The backers of Initiative 52, which would allow undocumented immigrants to obtain driver's licenses, have been collecting signatures for months. "It's going slow," says Homero, a volunteer. Thus far, they've gotten 15,000 signatures notarized and have hundreds of volunteers trying to collect 75,000 more by the August 6 deadline. To place Initiative 52 on the November ballot, they need 86,105 valid signatures.
"This is our first try," says Homero, who asked that we only use his first name. "We're doing our best." If it doesn't happen this year, he says, "we'll keep working until we get it."
Initiative 52 would allow undocumented immigrants to get driver's licenses if they provide an individual tax identification number, last year's tax return and a form of government-issued ID from their country of origin. Supporters say there are several reasons why it's a good idea. For one, they say undocumented immigrants would be less likely to flee the scenes of traffic accidents, which sometimes results in the other driver having to foot the bill for the damage. Many undocumented immigrants fear getting a ticket for driving without a license -- an infraction that has been known to lead to possible deportation.

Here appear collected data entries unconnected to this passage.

Computed values

compound  space group  system  method  remark  result  measured
Nb$_{3}$Al in contact with Al$_{2}$O$_{3}$  -  -  r²SCAN  a learned potential made the glass; this method failed a lab check: effective work function on HfO₂  effective work function 3.92 eV  -
Y$_{3}$Al$_{5}$O$_{12}$ (110)/AlInAs$_{2}$ (112) [zincblende (110)] interface  -  -  r2SCAN+rVV10 with HSE06 band edges  -  valence offset (film less substrate) -3.55 eV; conduction offset (film less substrate) 1.30 eV  -
Nb (110)/AlAs (110) junction  -  -  r2SCAN+rVV10  -  shortest distance across 2.61 Å; interface dipole 0.223 eV  -
2D heterostructure HfNBr/GaGeTe  -  -  r2SCAN+rVV10  -  binding energy 13.0 meV/Å²; spacing 3.65 Å; interface dipole -0.0917 eV  -
Al$_{6}$Y$_{4}$O$_{15}$  C2/c, #15  -  r²SCAN  -  smallest cell that fits 4H-SiC(0001) within 2% 189 Å²; strain at the best simple match to 4H-SiC(0001) 23.0 %  -
4H-SiC channel with a Hf$_{0.3}$Ti$_{0.7}$O$_{2}$ dielectric  -  -  r²SCAN  a learned potential made the glass  insulator density 5.01 g/cm³; insulator's optical permittivity 4.51  -
β-W (100)/InTaO$_{4}$ (010) junction  -  -  r2SCAN+rVV10  this method failed a lab check: work of separation  work of separation 2.72 J/m²  -
TiN (100)/La$_{2}$SiO$_{5}$ (010) junction  -  -  r2SCAN+rVV10  -  shortest distance across 2.00 Å; interface dipole 0.911 eV  -
TiC (100) on SiC$_{2}$N$_{4}$ (100), coincidence cell 2  -  -  r2SCAN+rVV10 with HSE06 band edges  this method failed a lab check: a barrier's change between two metals on one substrate  electron barrier 2.47 eV; hole barrier 3.09 eV  -
sphalerite ZnSe  -  -  HSE06 with spin-orbit coupling where it matters, over all directions  -  mean electron effective mass 0.14 electron masses  electron mass 0.13 m_e
2D heterostructure GeI$_{2}$/MoS$_{2}$  -  -  HSE06 with r2SCAN's spin-orbit shift  -  calculated lower sheet's gap 2.07 eV; calculated upper sheet's gap 2.66 eV  -
Fm-3m NaBr(100) on P63mc CdSe(10-10)  -  -  r2SCAN+rVV10  -  work of separation 0.253 J/m²; shortest distance across 2.80 Å; interface dipole -0.785 eV  -
Ti$_{2}$GaC (0001)/TiC (100) junction  -  -  r2SCAN+rVV10  -  work of separation 4.04 J/m²; shortest distance across 2.18 Å; contact potential 0.222 eV  -
Nb (100)/ZnP$_{2}$ (001) junction  -  -  r2SCAN+rVV10  this method failed a lab check: work of separation  work of separation 3.14 J/m²  -
SiGe (001)–Sr$_{5}$Ge$_{3}$ interface  -  -  r2SCAN with HSE06 band edges  -  electron barrier 0.277 eV; hole barrier 0.757 eV  -
Na (100)/BaMoO$_{3}$ (100) junction  -  -  r2SCAN+rVV10  -  work of separation 1.40 J/m²; shortest distance across 2.48 Å; contact potential -0.590 eV  -
Lu5Ga3  P63/mcm  (10-11) surface  r²SCAN  -  work function 3.16 eV  -
Ba$_{2}$CaWO$_{6}$ (112)/ZnTe (110) interface  -  -  r2SCAN+rVV10 with HSE06 band edges  -  valence offset (film less substrate) -2.57 eV; conduction offset (film less substrate) -0.357 eV  -
Dy$_{2}$O$_{2}$Te (101)/MgBr$_{2}$ (0001) interface  -  -  r2SCAN+rVV10 with HSE06 band edges  4f levels left out  valence offset (film less substrate) 4.90 eV; conduction offset (film less substrate) 1.10 eV  -
PbSe (111)/TlSbTe$_{2}$ (0001) interface  -  -  r2SCAN+rVV10 with HSE06 band edges  -  valence offset (film less substrate) -0.310 eV; conduction offset (film less substrate) -0.111 eV  -
Ge (110)–MoN interface  -  -  r2SCAN with HSE06 band edges  this method failed a lab check: a barrier's change between two nitrides or other such compounds on Si or Ge  electron barrier 0.625 eV; hole barrier 0.0277 eV  -
Fm-3m ZrN(100) on P63/mmc VP(10-10)  -  -  r2SCAN+rVV10  -  work of separation 2.25 J/m²; shortest distance across 2.62 Å; contact potential -2.80 eV  -
InSe (0001) (P6$_{3}$/mmc)/SrSiO$_{3}$ (11$\bar{1}$) interface, coincidence cell 2  -  -  r2SCAN+rVV10 with HSE06 band edges  -  valence offset (film less substrate) 2.90 eV; conduction offset (film less substrate) -2.44 eV  -
MoP (10$\bar{1}$0)/Ca$_{4}$As$_{2}$O (001) junction  -  -  r2SCAN+rVV10  this method failed a lab check: work of separation  work of separation 1.04 J/m²  -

Plus, they say, it would be a boost to the economy because undocumented immigrants would have to pay license and registration fees at the DMV and buy car insurance.
Opponents say Initiative 52 is a back-door way to make undocumented immigrants legal, but backers insist that's not the case. A few other states, including Washington and New Mexico, offer full licenses to undocumented immigrants, while Utah issues licenses that can only be used for driving; they can't be used to purchase a gun, for example.
Back in May, supporters of Initiative 52 held a press conference to spread the word about the effort. At the time, they had collected about 6,700 signatures -- far short of their ultimate goal of 140,000. Though it doesn't look as though they'll hit that number, Homero is hopeful they'll collect enough to get on the ballot. Petitions are currently being circulated by hundreds of volunteers, and if they all come back filled with signatures, organizers believe 75,000 is within reach.
Homero can't collect signatures, though, because he's not a citizen. Non-citizens can't sign the petition, either.
"There are a lot of people supporting this," he says. "We've answered a lot of questions and raised a lot of debate." Even if they're not successful, he adds, "we are thankful."